Pythagoras' theorem might seem a little intimidating at first. But it doesn't have to be! In this article, we will investigate how Pythagoras' theorem works to develop your understanding, and provide you worked examples to help you apply this theorem for Year 7 Maths.
The concept of Pythagoras’ Theorem is of great importance, pivotal to numerous areas of mathematics and science study.
A solid understanding of the theorem allows the student to determine unknown sides and angles in right-angled triangles.

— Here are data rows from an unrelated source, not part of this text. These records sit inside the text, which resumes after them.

First-principles data

At the r2SCAN level, ScSb3S6 (space group No. 11) shows a density of 3.93 g/cm³, an energy above competing phases of 29 meV/atom and a cohesive energy of 3.69 eV/atom.

At the r2SCAN level, intermetallic V2Ni (space group No. 139) shows a density of 7.05 g/cm³, a cohesive energy of 4.70 eV/atom and a states at Fermi level of 0.60 per eV per atom.

At the r²SCAN+rVV10 level, TcClF3 (space group No. 14) shows a density of 3.75 g/cm³, an energy above competing phases of 22 meV/atom and a cohesive energy of 4.15 eV/atom.

According to r2SCAN, SrCu2F6 (strontium copper fluoride) (space group No. 12) has a density of 4.24 g/cm³, an energy above competing phases of 41 meV/atom and a cohesive energy of 4.26 eV/atom.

Simulation summary

| crystal | symmetry | theory | mean atomic volume [Å³/atom] |
|---|---|---|---|
| La2Ni2Ga | Cmmm | r²SCAN+SOC | 21.5 |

## tetragonal LuNi2Si2 (space group I4/mmm, No. 139)
GGA-PBEsol results
lowest optical phonon at the zone centre (negative if imaginary): 139.5 cm⁻¹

DFT results

Within PW91, the (010) PtPdTe4 surface [P21/c, no. 14] (9.9 Å film) (remark: doubtful: it includes the strain energy of another functional's geometry) is found to have an E_surf of 0.20 J m⁻².
Within PBE, the (010) InGaAlN3 surface [Cm, no. 8] (6.5 Å film) is found to have a VBM depth below vacuum of 5.49 eV.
SnI4 (tin tetraiodide) [No. 215] / rev-vdW-DF2 / compression modulus 6 GPa [expt.: SnI4 (Pa-3): bulk modulus 7.9 GPa (298 K, isothermal)]
Mg1 O6 Zn5 [No. 146], biaxially strained by +2% in the (0001) plane / rigid-ion Morse (force field) / strain energy 4.393 meV/atom / average in-plane stress (tensile positive) 2.744 GPa
Ga1 N2 Y1 [No. 156] / PET-MAD-S 1.6 (machine-learned potential) (remark: without LO-TO splitting) / highest phonon wavenumber at q = 0 (without LO–TO splitting) 664 1/cm
rock-salt LaAs [Fm-3m], +0.5% uniaxial strain along [111] / WC (remark: doubtful) / DOS within ~0.2 eV of EF 0.113 states/eV per atom
Cd1 Hg1 S4 Zn2 [No. 8], biaxially strained by -1.2% in the (010) plane / PBE0@PBE / theoretical min. direct gap 2.591 eV
Nb1 O6 Pb2 Sb1 [No. 38], biaxially strained by +2.4% in the (001) plane / HSE06@PBE / theoretical min. direct gap 1.805 eV
Sc2InN3 [P-3m1] / DFT (PBE) / static dielectric constant 50.0
Cu1 O1 Pb1 S1 [No. 47] / r2SCAN meta-GGA / DOS within ~0.2 eV of EF 0.332 states/eV per atom / average band velocity magnitude at EF 5.364 10⁵ m/s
Computed values

1. hexagonal Ba₅Hg₃Pb₃ (P-6m2, #187): PBE magnetic moment 0.00 μB per atom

Calculated properties

crystal  space group  system  method  remark  surface energy σ [J/m2]
SnMo3Nb3Si  #146  (11-23)-oriented surface  r2SCAN meta-GGA  -  2.48
Er2CoGa3  P63/mmc  (10-10) surface  r2SCAN meta-GGA  -  1.67
inverse spinel nickel(II) aluminate  #74  (110)-oriented surface  r2SCAN+U  may be polar  1.89
SnIn2AgBa  #107  (101)-oriented surface  r2SCAN meta-GGA  -  0.65
GaNi9Sr2  #65  (100)-oriented surface  r2SCAN meta-GGA  -  1.48
Zr5Sn3N  P63/mcm  (0001) surface  r2SCAN meta-GGA  -  1.55
Li3DyPd8Sn4  P4/mmm  (101) surface  r2SCAN meta-GGA  -  1.06
FeNiSb4  P2/m  (010) surface  r2SCAN meta-GGA  -  0.87
W24Mo7Sn  Fm-3m  (311) surface  r2SCAN meta-GGA  -  3.58
GaNiNb4  #124  (210)-oriented surface, no spin  r2SCAN meta-GGA  -  2.62
Ag2CuSbO4  P1  (111) surface  r2SCAN meta-GGA  -  0.36
Al2MgGeN4  #31  (010)-oriented surface  r2SCAN+rVV10  -  2.17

First-principles data

As measured, LiInO2 (I41/amd) has a = 4.312, c = 9.342 Å (single crystal, diffraction). With PBEsol, we obtain for LiInO2 in I41/amd an a-axis length of 4.339 angstrom, a c-axis length of 9.269 angstrom, a D_calc of 5.852 g/cm³, an average nearest-neighbor distance of 2.174 angstrom, a distance from oxygen to the closest atom in its first coordination shell of 2.174 angstrom and a longest O bond length in the first coordination shell of 2.456 angstrom. Calculations on monoclinic ordered Si2.5Ge0.5N4 in No. 6 ((100) biaxial strain, ε = -0.8%) with PBEsol yield a hole effective mass mh* harmonically averaged over directions of 1.082 m0, a strain-induced change in total energy of 2.004 meV/atom and a mean in-plane normal stress in the tension-positive convention of -3.652 GPa. With MACE-MPA-0 (machine-learned potential), we obtain for Mn2ReCSn in P4/mmm (remark: without LO-TO splitting) a top zone-centre optical mode of 478 cm^-1. As measured, MnFe2O4 (Fd-3m) has a volume of 10.96 Å³/atom (diffraction). With rigid-ion Morse (force field), we obtain for cubic MnFe2O4 in No. 216 an atomic volume of 10.8 Å3/atom. With PBE, we obtain for TiGa2AlP4 in Pm an atomic volume of 21.4 Å3/atom. With PBE, we obtain for monoclinic Y3Sc2InN6 in No. 10 (uniaxially strained by +1.5% along [100]) a theoretical minimum vertical band gap of 0.619 eV. With PET-OMAD-S (machine-learned potential), we obtain for trigonal ordered Ta0.5Nb0.5N in No. 164 (remark: without LO-TO splitting) a top zone-centre optical mode of 662 cm^-1. Calculations on trigonal MgGe2SnSe5 in No. 156 with LDA yield a formation energy per atom of -0.43 eV atom⁻¹.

First-principles data

According to DFT-HSE06, AlGa2N2P (P63mc, no. 186) (uniaxial strain ε = -1.5% along [1-100]) has a calculated band gap of 0.0 eV. According to DFT-HSE06, LaMoO4 (I41/amd, no. 141) has a largest spin moment on one atom of 0.437 μB. According to WC, Hg2MgTe6Zn3 (P3m1, no. 156) (remark: doubtful: it includes the strain energy of another functional's geometry) has an energy of formation of -0.4 eV/atom. At the LAK level, BaNiO8S2 (R-3, no. 148) (lattice fixed to that of BaNiSe2O8) shows a net moment of 0.2 μB/atom. At the rev-vdW-DF2 level, bismuth disulfide (C2/m, no. 12) (uniaxial strain ε = +0.8% along [001]) shows a hole mass (harmonic mean over directions) of 0.316 m_e, an energy relative to the unstrained cell of 0.164 meV/atom and a uniaxial stress, positive in tension of 0.345 GPa. At the DFT-r2SCAN level, TiPd2NiGe2 (P-4m2) shows a volume of 15 Å³/atom. At the r²SCAN+SOC level, Br3KYb (Pm-3m, no. 221) (-0.75% (111) biaxial strain) shows a mean electron mass of 0.38 m_e. According to DFT-r2SCAN, ordered Hg0.25Zn0.75S (Amm2, no. 38) (Ima2 ordering) has a volume of 21 Å³/atom. At the HSE06+D3 level, C16H4Cl4N4 (P-1) shows a calculated smallest direct gap of 2.383 eV. At the DFT-PBEsol level, Bi2OSSr5 (P4/mmm, no. 123) shows a volume of 31 Å³/atom. At the r²SCAN+D3(BJ) level, C20H17ClN2O4 (P1) (at 4 GPa) (remark: doubtful) shows a mean electron mass of 4.64 m_e. At the DFT-PBEsol level, CoHfInPd (P42/mmc, no. 131) (remark: doubtful) shows a net moment of 0.2 μB/atom. At the DFT-HSE06 level, B2 PtTi (Pm-3m, no. 221) (remark: doubtful: it includes the strain energy of another functional's geometry) shows an energy relative to the Pmma structure of 189.3 meV/atom. According to DFT-PBEsol, Ga6SSeTe (Cm, no. 8) has a calculated band gap of 0.0 eV. According to PET-OMat-S (machine-learned potential), Al4Cu3La2Mg (P-4m2, no. 115) (-3.6% (100) biaxial strain) has a volume of 19 Å³/atom. At the PET-OMat-S (machine-learned potential) level, Mg4SSe2Te (C222, no. 21) shows a volume of 28 Å³/atom.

As such, it has many real-world applications like window construction to ensure accurate dimensions or calculating the length of any diagonals (eg. the screen size of a television).
Syllabus | Explanation |
NSW Stage 4 NESA Syllabus | |
Investigate Pythagoras’ theorem and its application to solving simple problems involving right-angled triangles | This means that you understand how Pythagoras’ theorem relies on squared numbers (\( x^2 \) and its relationship with right-angled triangles |
Use Pythagoras’ theorem to find the length of an unknown side in a right-angled triangle | This means that you can solve questions like “Find the length of the hypotenuse for the following triangle.” |
Apply Pythagoras’ theorem to solve problems involving the perimeters and areas of plane shapes (Problem Solving) | This means that you can solve questions like “Find the perimeter of the above triangle, using Pythagoras’ theorem“ |
Use the converse of Pythagoras’ theorem to establish whether a triangle has a right angle | This means that you can see if a triangle has a right angle by seeing if all the sides satisfy Pythagoras’ theorem. |
The discovery of new mathematical ideas often emerges from investigating patterns in old ones.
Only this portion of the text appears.